I suggested tippets, flannels, and furs, of which I already possessed a moderate supply. But no; these were altogether insufficient. It was necessary that I should buy two immense fur coats; one for C., and one for myself.

I assure you that such preparations, made with the thermometer between eighty and ninety, impress one with a kind of awe. "What regions must they be," thought I to myself, "thus sealed up in eternal snows, while the country at their feet lies scorching in the very fire!" A shadow of incredulity mingled itself with my reflections. On the whole, I bought but _one_ fur coat.

At this moment C. came up to tell me that W., S., and G. had all come back from Italy, so that our party was once more together.

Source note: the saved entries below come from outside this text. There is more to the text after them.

Computed values

PBEsol gives Al₃Zn₄CuLa₂ [P4̄m2] an electronic density of states near the Fermi level (within about 0.4 eV) of 0.493 states/eV per atom.
HSE06 gives a neutral Ta-on-Al antisite in Ta5WAl2C4 [P-3m1] (48-atom cell) an electronic density of states near the Fermi level (within about 0.4 eV) of 0.237 states/eV per atom.
PBEsol+SOC predicts that Rh substituting for Sc (8-fold site) in Sc5Si3 [P63/mcm] (1 in 20) has an electronic density of states near the Fermi level (within about 0.4 eV) of 0.703 states/eV per atom.
WC predicts that In₆P₂As₃Sb [P2/m] has an electronic density of states near the Fermi level (within about 0.4 eV) of 0.478 states/eV per atom.
r2SCAN+SOC gives a S-on-P substitution (S_P) in FeHfP [Pnma] (1 in every 8 substituted) an electronic density of states near the Fermi level (within about 0.4 eV) of 0.608 states/eV per atom.
PBEsol predicts that ZrV2WN2 [Pmma] has an electronic density of states near the Fermi level (within about 0.4 eV) of 0.510 states/eV per atom.
HSE06 predicts that a neutral Pd vacancy (site 2 of 2) in Pd3Au12In [P4/mmm] (32-atom cell) has an electronic density of states near the Fermi level (within about 0.4 eV) of 0.230 states/eV per atom.
r2SCAN+D3(BJ) gives a neutral O self-interstitial (Oᵢ) in GaVMgO₄ [Imma] (28-atom supercell) an electronic density of states near the Fermi level (within about 0.4 eV) of 0.109 states/eV per atom, a near-E_F spin polarization of 99.13 %, a total spin magnetic moment of the cell of 6 Bohr magnetons and a largest local magnetic moment (spin contribution) of 1.642 Bohr magnetons.
r2SCAN predicts that a Sn-on-In substitution (Sn_In) in In₂Ag₇Au₃ [P2/m] (1 in every 4 substituted) has an electronic density of states near the Fermi level (within about 0.4 eV) of 0.302 states/eV per atom.
LDA predicts that a Pb-on-Mg substitution (Pb_Mg) in SnTi₂Mg [P4/mmm] (doped with 25% lead) has an electronic density of states near the Fermi level (within about 0.4 eV) of 0.969 states/eV per atom.
rev-vdW-DF2 gives a Ta-on-W substitution (Ta_W) in ReMoW₂S₈ [Imm2] (1 in every 4 substituted) (remark: doubtful: the average over energy may be far from the value at the Fermi level itself, and can even change the other way) an electronic density of states near the Fermi level (within about 0.4 eV) of 0.321 states/eV per atom.
r2SCAN+rVV10 gives CuPt₃Ba₂Ge₄ [C222] an electronic density of states near the Fermi level (within about 0.4 eV) of 0.474 states/eV per atom.
r2SCAN+SOC gives a neutral Zr-site vacancy (V_Zr) (next to 3 C and 3 N) in Zr₈C₃N₄ [C2/m] (30-atom supercell) an electronic density of states near the Fermi level (within about 0.4 eV) of 0.283 states/eV per atom.
TM predicts that a neutral Bi-on-Au antisite (Bi_Au) in Bi₆AuPd [R3̄] (32-atom supercell) has an electronic density of states near the Fermi level (within about 0.4 eV) of 0.533 states/eV per atom.
HSE06 predicts that a Cu-on-Ni substitution (Cu_Ni) in NiCaBa₃ [R3̄m] (1 in every 7 substituted) has an electronic density of states near the Fermi level (within about 0.4 eV) of 0.723 states/eV per atom.
vdW-DF3-opt2 gives In substituting for Pd (next to 3 Al and 8 Mg) in Mg4Pd2GaAl [P-6m2] (1 in 8) (remark: doubtful) an electronic density of states near the Fermi level (within about 0.4 eV) of 0.253 states/eV per atom.
PBEsol predicts that La2Ni4AgSb3 [P-4m2] has an electronic density of states near the Fermi level (within about 0.4 eV) of 0.566 states/eV per atom.
HISS gives As substituting for S (site 3 of 8) in NbWS4 [R3m] (1 in 24) an electronic density of states near the Fermi level (within about 0.4 eV) of 0.302 states/eV per atom.
r2SCAN gives Co₃Ru₃Mo₂ [P6̄m2] an electronic density of states near the Fermi level (within about 0.4 eV) of 0.842 states/eV per atom.
vdW-DF2 gives Sn₃Cu₂Au [P6₃/mmc] an electronic density of states near the Fermi level (within about 0.4 eV) of 0.317 states/eV per atom.
r2SCAN predicts that a Fe-on-Ir substitution (Fe_Ir) in IrBa₂O₄ [I4/mmm] (1 in every 5 substituted) (remark: doubtful) has an electronic density of states near the Fermi level (within about 0.4 eV) of 0.300 states/eV per atom, a near-E_F spin polarization of -52.15 % and a total spin magnetic moment of the cell of 9.996 Bohr magnetons.
r2SCAN+SOC gives CuLiBaAs₂ [P4/nmm] an electronic density of states near the Fermi level (within about 0.4 eV) of 0.379 states/eV per atom.
PBEsol gives a neutral B-site vacancy (V_B) in Ru₃TaB [Pm3̄m] (35-atom supercell) an electronic density of states near the Fermi level (within about 0.4 eV) of 0.398 states/eV per atom.
AM05 gives a Co-on-Pt substitution (Co_Pt) (site 1 of 3) in Pt₄Zr₃ [R3̄] (1 in every 16 substituted) an electronic density of states near the Fermi level (within about 0.4 eV) of 0.681 states/eV per atom.
r2SCAN+SOC predicts that AlPt₂ [Fm3̄m] has an electronic density of states near the Fermi level (within about 0.4 eV) of 0.299 states/eV per atom.
mBEEF gives a Br-on-Se substitution (Br_Se) (site 7 of 7) in ZrPt₃TeSe₇ [P3m1] (1 in every 21 substituted) an electronic density of states near the Fermi level (within about 0.4 eV) of 0.278 states/eV per atom.
HISS gives a neutral Y vacancy (site 2 of 2) in LaY4Al5 [P4/mmm] (40-atom cell) an electronic density of states near the Fermi level (within about 0.4 eV) of 0.394 states/eV per atom.
MS1 predicts that AlPt₂Cr [P4/mmm] has an electronic density of states near the Fermi level (within about 0.4 eV) of 0.457 states/eV per atom, a near-E_F spin polarization of 36.19 % and a largest local magnetic moment (spin contribution) of 3.371 Bohr magnetons.
WC gives Co₂Sc₅As [Fmmm] an electronic density of states near the Fermi level (within about 0.4 eV) of 1.044 states/eV per atom.
OFR2 gives a Cd-on-In substitution (Cd_In) in In₂AuTi [P4/mmm] (1 in every 16 substituted) an electronic density of states near the Fermi level (within about 0.4 eV) of 0.571 states/eV per atom.
HSE06 predicts that Ni₂Ti₂HfSi₃ [Pm] has an electronic density of states near the Fermi level (within about 0.4 eV) of 0.537 states/eV per atom.
r2SCAN predicts that Sb substituting for P in WPO5 [C2/c] (1 in 4) (remark: doubtful: the average over energy may be far from the value at the Fermi level itself, and can even change the other way) has an electronic density of states near the Fermi level (within about 0.4 eV) of 0.270 states/eV per atom.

It was on the 5th of July that S. and I took our seats in the _coupe_ of the diligence. Now, this _coupe_ is low and narrow enough, so that our condition reminded me slightly of the luckless fowls which I have sometimes seen riding to the Cincinnati market in _coupes_ of about equal convenience. Nevertheless, it might be considered a peaceable and satisfactory style of accommodation in an ordinary country. But to ride among the wonders of the Alps in such a vehicle is something like contemplating infinity through the nose of a bottle. It was really very tantalizing and provoking to me till C. was so obliging as to resign his seat on top in my favor, and descend into _Sheol_, as he said. Then I began to live; for I could see to the summit of the immense walls of rock under which we were passing.